For the original question: in $A = \Bbb Z[\sqrt 8]$ we have $(\sqrt 8/2)^2 = 2$ and $\,\sqrt8/2\not\in A\ \ $
For the update: let's recall some definitions that are "root" (radical) analogs of integral closure.
If $D$ is a domain with fraction-field $K$ then $D$ is $n$-root closed if $\,x\in K,\, x^n \in D\Rightarrow x\in D$
$D$ is root-closed if it is $n$-root closed for all $\,n\ge 1$.
It's not hard to determine which quadratic number rings are root closed, e.g. we have the following result, which is Corollary $2.2$ here.

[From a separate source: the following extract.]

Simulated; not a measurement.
{"title": "Electromigration: the electrons' wind on Ir as it jumps into a vacancy of IrSi", "method": "Plane-wave PAW DFT, at 570 eV with a Fermi–Dirac smearing of 0.1 eV and no spin–orbit coupling, in a cell of 128 sites at the cold lattice. r²SCAN relaxed this named jump's ends, from shaken starts, and its path, by a nudged elastic band of five images that also tried three routes to the side, and searched its start and top for lower electronic states. Other routes through the crystal weren't searched here. On a spline through that band, and with no further relaxation, 19 images gave self-consistent Hamiltonians on 4×4×4 k-points, which the program projected on s, p and d orbitals on 2×2×2. The highest energy is that of a parabola through the top three. The wind is from our own script, and not from that program. It sets each Hamiltonian into the infinite crystal, solves for the scattered waves at the Fermi level (broadened by 0.06 eV) to all orders, fills them as a current would with one relaxation time for all, and sums their work on the atom and its yielding neighbours. Between images it interpolates the Hamiltonians by a cubic, and takes more points of that wherever the force peaks. PBEsol, RPBE and LAK take the same path, scaled to each one's own volume of the crystal, and start from the same spin state. This is a jump in the bulk, whereas atoms in a thin line mostly move along its boundaries and faces. LAK's energies aren't given.", "our tests": "From cells of 64 sites to ones of 108 or 125, r²SCAN's K changed by 1 to 11% for the own atoms of Al, Cu and Mo, by 9 µΩ·cm (over half of a value near zero) for Rh's, and by 40% for Ni in NiAl. From about 100 sites to twice as many, it changed by 7% for that jump and by 4% for one of Al in CuAl2. Twice as many images changed it by 2% or less for Mn in Cu and Nb in Al3Nb, by 3 and 12 µΩ·cm (17% and nearly all, of values near zero) for Ir in IrAl and Rh in RhSi, and by 6 to 48% for Co in Cu, Rh, Ir, W and Co2Si, whose electronic state seems to switch on the way. A band of 11 images changed it by at most 5% in five crooked jumps, and twice the broadening raised Mo's by 11%. On unrelaxed jumps in PBEsol, a rough second route through the program's own linear response gave the force at the top within about 15% in Cu and Al and 35% in Mo. The single relaxation time is untested, and matters most where electrons and holes nearly cancel.", "lab check": "This method missed its lab check. Against 14 firmly measured effective charges times resistivities, nearly all in noble or simple metals, the main method had the wrong sign in 1 (sodium, whose cold cell distorted), and erred by a factor of 1.7 on average, with a wrong sign counted as tenfold. Against 14 less certain ones it had the wrong sign in 4, and the factor was 3.3. In transition metals its sign was wrong in 3 of 4. Most measurements include the direct force, and laboratories differ severalfold. We found none for Ru, Mo, Rh, Ir, W or a compound.", "host": {"formula": "IrSi", "structure": "MnP type", "space group": "Pnma (62)", "a, b and c in r²SCAN, Å": [5.538, 3.266, 6.258]}, "jump": {"sites": "from the Ir site to another", "length, Å": 3.04, "in units of a, b and c": [0.0, -0.5, -0.41], "its path, in r²SCAN": "With its copies this jump leads only along chains. By itself it then carries matter only that way, so K along the jump needn't be that of the drift."}, "result": {"about": "K is the current's work over the whole jump, divided by the jump's length, the charge e and the current density. It's negative where the atom is pushed along the electrons' flow, towards the anode, and K over the metal's resistivity is the wind's part of this jump's effective charge Z*. The field's direct force isn't in it. An element's measured Z* combines all the jumps that carry it through the crystal, and a solute's also has the flow of vacancies around it.", "the wind's coefficient K, in µΩ·cm, for a current along the jump": {"r²SCAN": 218, "PBEsol": 201, "RPBE": 193, "LAK": 259}, "K with the Fermi level 0.05 eV lower and higher, in r²SCAN": [164, 301], "direction": "As calculated, with the current along the jump, the wind pushes it against the electrons' flow in each method, and their range is 30% of their mean. K's real sign may be the opposite, since this method often had the wrong sign against the few, uncertain measurements in transition metals. This record's doubts may reach the sign too.", "K for other currents, over the jump's length in their direction, in r²SCAN": {"along b": 148, "along c": 247}, "the size of its mean force at 10 MA/cm², in r²SCAN, eV/µm": 0.22, "the highest energy over the start, with no current, eV": {"r²SCAN": 2.39, "PBEsol": 2.28, "RPBE": 2.18}, "rates": {"about": "The common logarithm of (kT/h) exp(−E/kT), per second, for this jump once the vacancy is there, with the highest energy as E. The prefactor is assumed, so it may be a power of ten or two off. In our tests, larger cells changed such barriers by up to 7%, or by up to about 2.5 powers of ten at 105 °C.", "105 °C": {"r²SCAN": -19.0, "PBEsol": -17.5, "RPBE": -16.2}, "400 °C": {"r²SCAN": -4.7, "PBEsol": -3.9, "RPBE": -3.2}}}, "along the path, in r²SCAN": {"the atom's progress along the jump at each image, Å": [0.06, 0.03, 0.02, 0.05, 0.15, 0.31, 0.52, 0.8, 1.11, 1.44, 1.77, 2.08, 2.37, 2.62, 2.82, 2.94, 2.99, 2.97, 2.93], "energy at each image, eV": [0.0, 0.06, 0.1, 0.11, 0.21, 0.56, 1.07, 1.67, 2.21, 2.35, 2.36, 2.05, 1.3, 0.69, 0.28, 0.14, 0.13, 0.07, 0.01], "K in each stretch between images, µΩ·cm (none where the atom advances under 0.08 Å, though the work there counts in the whole)": [null, null, null, 1119, 797, 23, -233, -241, -152, -113, -152, -150, 17, 544, 1162, null, null, null], "its nearest atoms in r²SCAN, Å": {"at the start": ["1 Si at 2.37", "1 Si at 2.43", "2 Si at 2.45", "1 Si at 2.48", "1 Si at 2.56", "1 Ir at 2.80", "1 Ir at 2.83"], "at the top": ["1 Si at 2.32", "1 Si at 2.34", "1 Si at 2.49", "1 Si at 2.61", "1 Ir at 2.76"]}, "the whole defect's resistivity, µΩ·cm per at.%": {"by our script, with Ziman's formula, along the jump": {"at the start": 147.0, "at the middle image": 187.0}, "at the start, as a mean over directions": {"by that formula": 224.0, "by the program's own solver, in r²SCAN": 202.0}}}, "doubts": ["Some of these results are doubtful; see the notes after them."], "series": ["The electrons' wind on the host atoms in conductors for wiring"], "structures, in r²SCAN": {"crystal": {"primitive vectors, Å": [[0.0, -3.2657, 0.0], [-5.5375, 0.0, 0.0], [0.0, 0.0, -6.2583]], "atoms, Å": ["Si -4.5337 -2.4493 -2.7296", "Si -1.0038 -0.8164 -3.5287", "Si -1.765 -2.4493 -0.3996", "Si -3.7726 -0.8164 -5.8587", "Ir -5.5312 -2.4493 -4.9746", "Ir -0.0064 -0.8164 -1.2837", "Ir -2.7624 -2.4493 -4.4129", "Ir -2.7751 -0.8164 -1.8454"], "supercell, in primitive vectors": [[-2, 2, 0], [-2, -2, 0], [-2, 0, 2]]}, "the jump's two sites, Å": [[-5.5312, -2.4493, -4.9746], [-5.5439, -4.0821, -7.542]], "the atom and its nearest at the start, from its first site": ["Ir -0.048 -0.109 -0.004", "Si -1.076 -1.729 1.39", "Si -1.757 0.026 -1.731", "Si -0.973 1.665 1.413", "Si 1.562 -1.669 -1.002", "Si 0.917 -0.089 2.283", "Si 1.726 1.577 -0.766", "Ir -2.784 0.082 0.557", "Ir 2.719 -0.196 0.594", "Ir -0.023 1.663 -2.464", "Ir -0.017 -3.359 -0.097", "Ir 0.018 3.388 0.075", "Si 0.98 -3.293 2.167", "Si -1.768 -3.316 -1.795", "Si 0.984 0.021 -3.927", "Ir -0.05 -1.799 3.685", "Si 3.697 -0.059 -1.618", "Si -3.753 -1.661 -0.802", "Ir -0.004 1.63 3.708", "Si -1.731 3.316 -1.604"], "the atom and its nearest at the top, from its first site": ["Ir 0.176 -0.573 -1.516", "Si -2.025 0.003 -1.967", "Si 1.992 -1.697 -0.55", "Si 0.883 0.104 -3.811", "Si 1.481 1.571 -0.797", "Ir -0.094 1.98 -2.534", "Ir 2.561 -1.464 -2.958", "Ir 0.064 -3.379 -0.063", "Si -0.921 -1.715 1.341", "Si -1.597 -3.307 -1.783", "Ir -2.518 -0.162 0.453", "Ir 2.728 0.243 0.707", "Si 3.704 0.154 -1.555", "Ir -2.773 -1.879 -3.23", "Si 1.084 -3.28 -3.872", "Ir 2.711 1.712 -3.104", "Si -1.098 1.678 1.329", "Si -1.245 -1.635 -4.964", "Si -3.726 -1.761 -0.996", "Si 1.179 0.067 2.479"]}, "notes_on_the_results": {"doubts": ["Even the cell's outer half moves by 0.11 Å (rms), so the strain fills the cell. In our tests a larger cell changed K by 40% where that was 0.07 Å. The host may have distorted as a whole, and then neither K nor the energies are a lone jump's."]}, "run_times": ["r²SCAN relaxation of the perfect crystal (8 atoms): 26 s on 8 vCPUs (AMD EPYC).", "r²SCAN relaxations and nudged elastic band in the DFT code (127 atoms): 7,827 s on 16 vCPUs (AMD EPYC).", "r²SCAN single points along a jump, with their models in local orbitals, in the DFT code (127 atoms): 16,206 s on 32 vCPUs (Intel Xeon).", "PBEsol stresses of the perfect crystal, for its volume, in the DFT code (8 atoms): 37 s on 8 vCPUs (AMD EPYC).", "PBEsol single points along a jump, with their models in local orbitals, in the DFT code (127 atoms): 12,761 s on 32 vCPUs (Intel Xeon).", "RPBE stresses of the perfect crystal, for its volume, in the DFT code (8 atoms): 37 s on 8 vCPUs (AMD EPYC).", "RPBE single points along a jump, with their models in local orbitals, in the DFT code (127 atoms): 13,487 s on 32 vCPUs (Intel Xeon).", "LAK stresses of the perfect crystal, for its volume, in the DFT code (8 atoms): 60 s on 8 vCPUs (AMD EPYC).", "LAK single points along a jump, with their models in local orbitals, in the DFT code (127 atoms): 6,678 s on 32 vCPUs (AMD EPYC).", "r²SCAN residual resistivity in the DFT code (127 atoms): 683 s on 16 vCPUs (AMD EPYC)."]}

Theorem $ $ A non-integrally closed algebraic order $R$ with conductor $I$ is root closed $\iff I\,$ is an intersection of maximal ideals $\,P_i\,$ of $\,\bar R = $ integral closure of $R$, such that $|\bar R/P_i| = 2$ for each $P_i$
As they remark: in the quadratic case this yields $R=\Bbb Z[\sqrt d]$ is root-closed $\iff d\,$ is square-free and either $\,d\equiv 2,3\pmod{\!4}\,$ or $\,d\equiv 1\pmod{\!8}.\,$ In the first case is $R$ integrally closed. The second case is the only non-integrally closed case satisfying the conditions of the Theorem. In fact, $\,2\,$ decomposes in $\bar R\,$ and $\,2\bar R\,$ is the conductor of $R,$ an intersection of two maximal ideals $P_i$ of $\bar R$ with $|\bar R/P_i| = 2\,$ for $i = 1, 2.$
There is much prior work on root-closure (and the closely related notion of seminormal, i.e. $\,x\in K,\, x^2,x^3\in D\Rightarrow x\in D)\,$ - much of which can be located by chasing citations starting with the linked paper.